09.25.2017 | Posted by Jasmine
Mother Nature and It’s Impact on Retail
Our collective hearts at Axim go out to all those impacted by the large recent hurricanes that made their destructive way through the Caribbean, Mexico and Latin America. Truly devastating acts of nature and now another is making it’s way through the same area. So tragic.
While the impacts on businesses several thousand miles away are trivial in comparison, with this being an A/R blog we’ll try to provide some insight on our thoughts for best practices in collecting accounts receivable during large scale and regional weather events.
There is no shortage of outside forces that directly affect business operations. Some may be the result of an owner’s mistakes, an untrustworthy employee or a market shift like we’re seeing in traditional retail currently. All problems and issues that arise and affect the collection of A/R, including random weather related events, have specific ways they are best dealt with to ensure the recovery of the money owed to your company.
On a fundamentally basic level, we’re all human. This human interaction is a necessary component of successfully running a business. There are times when using empathy in managing your Accounts Receivable is necessary and in general we find we achieve more success collecting money as a whole when using it.
First, we recommend having a high level discussion within your company to set some ground rules for the accounts receivable department to follow. Are you willing and able to grant an additional 30-60 days for those companies having difficulty paying? Are long term payment plans an option? What about discounts? Will you continue shipping customers that are asking for additional time to pay? What is the plan for shipping customers (prepay, COD, net terms) that will be putting in an insurance claim to be able to pay you? Who has the responsibility for making a final decision regarding these questions? Using these questions, come up with a plan to share with the A/R team on how to manage customers that were impacted by the storms.

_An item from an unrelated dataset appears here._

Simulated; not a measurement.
{"formula": "Ba2Hf3O8", "space_group": "C2/m", "property": "dielectric response", "method": {"name": "r²SCAN perturbation theory, at 0 K", "program": "dft", "known_error": "In our tests against measurements, in r²SCAN, electronic permittivities under 5, in transition metals' compounds, were typically 10% off (4 crystals), and static ones under 20 were 4% off (85, mostly measured at room temperature)."}, "notes": ["The indices and the reflectance, at normal incidence, hold well below the gap and above the vibrations, and the polarisability is by Clausius and Mossotti's relation. A single permittivity is a mean over directions, and the single index and the reflectance follow from the mean electronic permittivity. The principal indices are listed lowest first, and the birefringence is their spread.", "Tensors have x along a and y in the plane of a and b, and a Born tensor is that of the atom at its site's listed position, with a row for each direction of the field. An element's sites are numbered in the structure's order.", "The listed frequencies are harmonic, at Γ and transverse, with each degenerate set given once. Stability away from Γ wasn't calculated.", "The values leave out spin–orbit coupling.", "The remaining notes are on the crystal's structure and ground state.", "The gap in r²SCAN is typically 20 to 30% too narrow, by our tests."], "values": {"static_permittivity": 15.6, "electronic_permittivity": 3.63, "ionic_permittivity": 12.0, "refractive_index": 1.9, "principal_refractive_indices": [1.831, 1.929, 1.953], "birefringence": 0.122, "reflectance_below_the_gap": 0.097, "electronic_polarisability_Å3_per_formula_unit": 23.8, "static_permittivity_tensor": [[12.6, 0, -2.0], [0, 19.7, 0], [-2.0, 0, 14.6]], "electronic_permittivity_tensor": [[3.36, 0, -0.06], [0, 3.81, 0], [-0.06, 0, 3.71]], "born_charges_e": [{"site": "Ba", "mean": 2.79, "tensor": [[3.33, 0, 0.36], [0, 2.42, 0], [0.45, 0, 2.6]]}, {"site": "Hf1", "mean": 4.89, "tensor": [[4.28, 0, -1.65], [0, 4.65, 0], [-1.97, 0, 5.75]]}, {"site": "Hf2", "mean": 4.61, "tensor": [[2.98, 0, -0.02], [0, 5.95, 0], [0, 0, 4.89]]}, {"site": "O1", "mean": -2.5, "tensor": [[-1.84, 0, 0.03], [0, -2.68, 0], [0.05, 0, -2.99]]}, {"site": "O2", "mean": -2.37, "tensor": [[-2.33, 0, 0.44], [0, -3.39, 0], [0.47, 0, -1.38]]}, {"site": "O3", "mean": -2.48, "tensor": [[-2.14, -0.63, 0.01], [-0.69, -2.32, 0.3], [0.01, 0.32, -3.0]]}], "infrared_active_frequencies_cm-1": [92, 97, 105, 134, 142, 216, 255, 267, 271, 297, 315, 418, 445, 455, 472, 489, 556, 624], "permittivity_that_each_adds": [0.04, 0.06, 0.14, 1.74, 1.51, 0.87, 0.98, 1.97, 2.45, 0.21, 0.33, 1.02, 0.29, 0.05, 0.02, 0.27, 0.06, 0.01], "other_optical_frequencies_cm-1": [84, 106, 111, 117, 163, 205, 224, 240, 335, 347, 400, 427, 453, 492, 513, 544, 639, 665], "highest_polar_longitudinal_frequency_cm-1": 643}, "structure": {"cell": {"a": 12.556, "b": 6.561, "c": 5.521, "beta": 110.33}, "sites": [["Ba", "4i", 0.2811, 0, 0.8343], ["Hf", "2a", 0, 0, 0], ["Hf", "4h", 0, 0.2616, 0.5], ["O", "4i", 0.0907, 0, 0.402], ["O", "4i", 0.3995, 0, 0.5268], ["O", "8j", 0.0947, 0.2153, 0.8855]], "relaxed_in": "r²SCAN", "starting_structure": "a calculated one from the Alexandria database"}, "ground_state": {"method": "r²SCAN", "program": "dft", "energy_above_hull_meV_per_atom": 104, "magnetic_order": "none"}, "notes_on_the_results": {"notes": ["Of the 12.0 that the ions add to the mean permittivity, 2.45 comes from the vibration at 271 cm⁻¹ (kinetic energy 85% O and 15% Hf), 1.97 from that at 267 cm⁻¹ (82% O and 18% Hf) and 1.74 from that at 134 cm⁻¹ (66% Ba, 17% Hf and 17% O). The lowest vibration that adds 0.1 or more is at 105 cm⁻¹ (58% Ba and 40% Hf), and adds 0.14. The polar vibrations' mean frequency, weighted by what each adds and taken over inverse squares, is 201 cm⁻¹.", "The lowest optical vibration's kinetic energy is 63% Hf and 33% Ba, and the highest one's 100% O.", "The structure's symmetry forbids piezoelectricity."]}, "run_times": {"this_property": ["r²SCAN DFPT Γ-point phonons, permittivity and Born charges with their ground state (13 atoms, 48 k-points, further k-points of its own for the field's response): 4 s on one H100 GPU."]}}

Next, use this as an opportunity to reach out to your customers in the region. Print out a list of your customers in these areas and have your sales and A/R teams work together to call them. Get a feel for how they were impacted by the hurricane and let it guide your decision on seeking payment. Find out from them what they feel the effects might be on their business, cash flow, and future in general. Make sure they are accepting new shipments and will pay according to terms. We find taking a more nuanced approach, looking for understanding rather than using traditional collection methods, will elicit more information about the potential collectability of the receivable in question. Use that as a guide for how much you’re willing to work with a customer.

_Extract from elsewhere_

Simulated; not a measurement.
{"series": "Core-level shifts of the host's atoms around a guest on a site of Ga next to an interstitial N in wurtzite GaN", "what_changes": "the guest and the charge, and with them at times the shape or the kind of site", "about": "These values are gathered from the members' own records, and the series may have further members that aren't given here. A pair of members is compared in the methods that have both. The methods disagree on it if two put it in opposite orders, each by more than any stated margin, and it's otherwise too close to tell if one is within that margin. Signs are counted likewise. A percentage is null where the mean size is within the margin. Agreement between methods doesn't show that they're right.", "quantities": [{"quantity": "the N 1s shift of any N that is bonded to H, or else of the defect's own N, or else of the one whose bonds it changes most, or if our count of bonds finds none, of the one within 5.5 Å that has the largest initial-state shift, against its own site in the perfect crystal (or, if it's on none, the mean of the sites), in eV", "methods_and_checks": ["Each is a ΔSCF shift in VASP, with a whole core hole, on r²SCAN's structure in a cell of 156 sites, and is positive for a higher binding energy. A small v is a vacancy. This method missed its lab check: r²SCAN's shifts of hosts' atoms were a mean 56% off those measured for the same bonds at surfaces, at interfaces and in films, mostly too large at charged defects and too small at neutral ones, and its shifts of guests were 89% off. That of Si–H in silicon had the wrong sign, and no metal's line was checked."], "members": [{"member": "Al_Ga–N_i(-1)", "note": "The N is part of the defect itself, on no site of N's own or sharing one, and has 1 N at 1.49 Å, 2 Ga at 1.80 to 2.12 Å and 1 Al at 1.85 Å.", "r²SCAN": -1.09, "HSE06": -1.15, "PBEsol": -1.04}, {"member": "B_Ga–N_i(-1)", "note": "The N is part of the defect itself, on no site of N's own or sharing one, and has 1 B at 1.44 Å, 1 N at 1.47 Å and 1 Ga at 2.00 Å.", "r²SCAN": -1.01, "HSE06": -1.07, "PBEsol": -0.97}, {"member": "Ge_Ga–N_i(0)", "note": "The N is part of the defect itself, on no site of N's own or sharing one, and has 1 N at 1.43 Å and 2 Ga at 1.84 Å. Another N shifts the other way, by +0.48 eV in r²SCAN.", "r²SCAN": -0.5, "HSE06": -0.56, "PBEsol": -0.44}, {"member": "Si_Ga–N_i(0)", "note": "The N is part of the defect itself, on no site of N's own or sharing one, and has 1 N at 1.44 Å, 1 Si at 1.66 Å and 1 Ga at 1.86 Å. Another N's initial-state shift in r²SCAN is the other way, +0.40 eV against this one's -0.77.", "r²SCAN": -0.25, "HSE06": -0.3, "PBEsol": -0.22}, {"member": "Sn_Ga–N_i(0)", "note": "The N is part of the defect itself, on no site of N's own or sharing one, and has 1 N at 1.57 Å, 2 Ga at 1.83 to 2.00 Å and 1 Sn at 2.08 Å. Another N's initial-state shift in r²SCAN is the other way, +0.25 eV against this one's -0.47.", "r²SCAN": -0.35, "HSE06": -0.35, "PBEsol": -0.31}], "agreement": {"margin": 0.1, "all methods": {"on_each_member's_sign": {"agree": 5, "disagree": 0}, "on_each_pair's_order": {"agree": 8, "disagree": 0, "too_close_to_tell": 2}}, "HSE06 against r²SCAN": {"on_each_member's_sign": {"agree": 5, "disagree": 0}, "on_each_pair's_order": {"agree": 8, "disagree": 0, "too_close_to_tell": 2}, "mean_difference": -0.046, "mean_absolute_difference_as_percent_of_the_mean_size": 7.2, "mean_absolute_difference_in_changes_between_members_as_percent_of_their_mean_size": 5.6}, "PBEsol against r²SCAN": {"on_each_member's_sign": {"agree": 5, "disagree": 0}, "on_each_pair's_order": {"agree": 8, "disagree": 0, "too_close_to_tell": 2}, "mean_difference": 0.044, "mean_absolute_difference_as_percent_of_the_mean_size": 6.9, "mean_absolute_difference_in_changes_between_members_as_percent_of_their_mean_size": 3.0}}}, {"quantity": "the Ga 2p shift of the defect's own Ga, or else of the one whose bonds it changes most, or if our count of bonds finds none, of the one within 5.5 Å that has the largest initial-state shift, against its own site in the perfect crystal (or, if it's on none, the mean of the sites), in eV", "methods_and_checks": ["Each is a ΔSCF shift in VASP, with a whole core hole, on r²SCAN's structure in a cell of 156 sites, and is positive for a higher binding energy. A small v is a vacancy. This method missed its lab check: r²SCAN's shifts of hosts' atoms were a mean 56% off those measured for the same bonds at surfaces, at interfaces and in films, mostly too large at charged defects and too small at neutral ones, and its shifts of guests were 89% off. That of Si–H in silicon had the wrong sign, and no metal's line was checked."], "members": [{"member": "Al_Ga–N_i(-1)", "note": "The Ga is on or near a site of its own, 1.8 Å from the nearest part of the defect, and has 4 N at 1.80 to 1.96 Å. It was chosen for its initial-state shift.", "r²SCAN": -0.86, "HSE06": -0.88, "PBEsol": -0.82}, {"member": "B_Ga–N_i(-1)", "note": "The Ga is on or near a site of its own, 2.0 Å from the nearest part of the defect, and has 5 N at 1.99 to 2.20 Å. It was chosen for its initial-state shift.", "r²SCAN": -0.77, "HSE06": -0.76, "PBEsol": -0.78}, {"member": "Si_Ga–N_i(0)", "note": "The Ga is on or near a site of its own, 2.7 Å from the nearest part of the defect, and has 4 N at 1.84 to 1.95 Å. It was chosen for its initial-state shift.", "r²SCAN": -0.47, "HSE06": -0.49, "PBEsol": -0.43}, {"member": "Sn_Ga–N_i(0)", "note": "The Ga is on or near a site of its own, 2.0 Å from the nearest part of the defect, and has 5 N at 1.94 to 2.00 Å.", "r²SCAN": -0.33, "HSE06": -0.33, "PBEsol": -0.33}], "agreement": {"margin": 0.1, "all methods": {"on_each_member's_sign": {"agree": 4, "disagree": 0}, "on_each_pair's_order": {"agree": 4, "disagree": 0, "too_close_to_tell": 2}}, "HSE06 against r²SCAN": {"on_each_member's_sign": {"agree": 4, "disagree": 0}, "on_each_pair's_order": {"agree": 5, "disagree": 0, "too_close_to_tell": 1}, "mean_difference": -0.0075, "mean_absolute_difference_as_percent_of_the_mean_size": 2.1, "mean_absolute_difference_in_changes_between_members_as_percent_of_their_mean_size": 5.8}, "PBEsol against r²SCAN": {"on_each_member's_sign": {"agree": 4, "disagree": 0}, "on_each_pair's_order": {"agree": 4, "disagree": 0, "too_close_to_tell": 2}, "mean_difference": 0.0175, "mean_absolute_difference_as_percent_of_the_mean_size": 3.7, "mean_absolute_difference_in_changes_between_members_as_percent_of_their_mean_size": 10.1}}}]}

Understand there will likely be some write offs and bad debt. Use the call noted above to come up with a list of customers likely to pay, those that will need assistance of some kind, and those that likely will end up as a write off (or waiting/hoping for an insurance claim to come in to pay the invoice). The aggressiveness in which you collect these 3 different groups of invoices/customers should be discussed internally and acted upon in agreement. Many of these customers will appreciate you working with them and could strengthen your future relationship. Your help in getting them get back on their feet as best you can could allow for a more lasting business partnership.
Based on our experience, when you find a customer that has had such damage to warrant an insurance claim, your receivable will be difficult to collect. If you are not a large business critical partner to the company, it’s unlikely there will be full repayment. Additionally, we have found the claim resolution process to be rather time consuming and difficult to track. You won’t be the most important person to them at the current moment. They’ll be focused on getting re-opened to generate revenue to pay vendors like you and unlikely to take the time to give you a status update, no matter how nicely you ask.
The final question of when to start shipping again to customers in the region will need to be made on a case by case basis. Don’t assume a UPS is delivering and the store is open. Make sure the customer still needs, wants, and can pay for the product. If you have concerns, ask if they are willing to prepay for the order.
Lastly, always use your judgment. Your business success depends on it and this situation is no different. It’s unfortunate, but there are always companies that are willing to take advantage. Always ask questions and if you have concerns, get more information. You can ask for a copy of their insurance claim or police report, if applicable. Alternatively, you may want to try to get something in writing and signed regarding the details.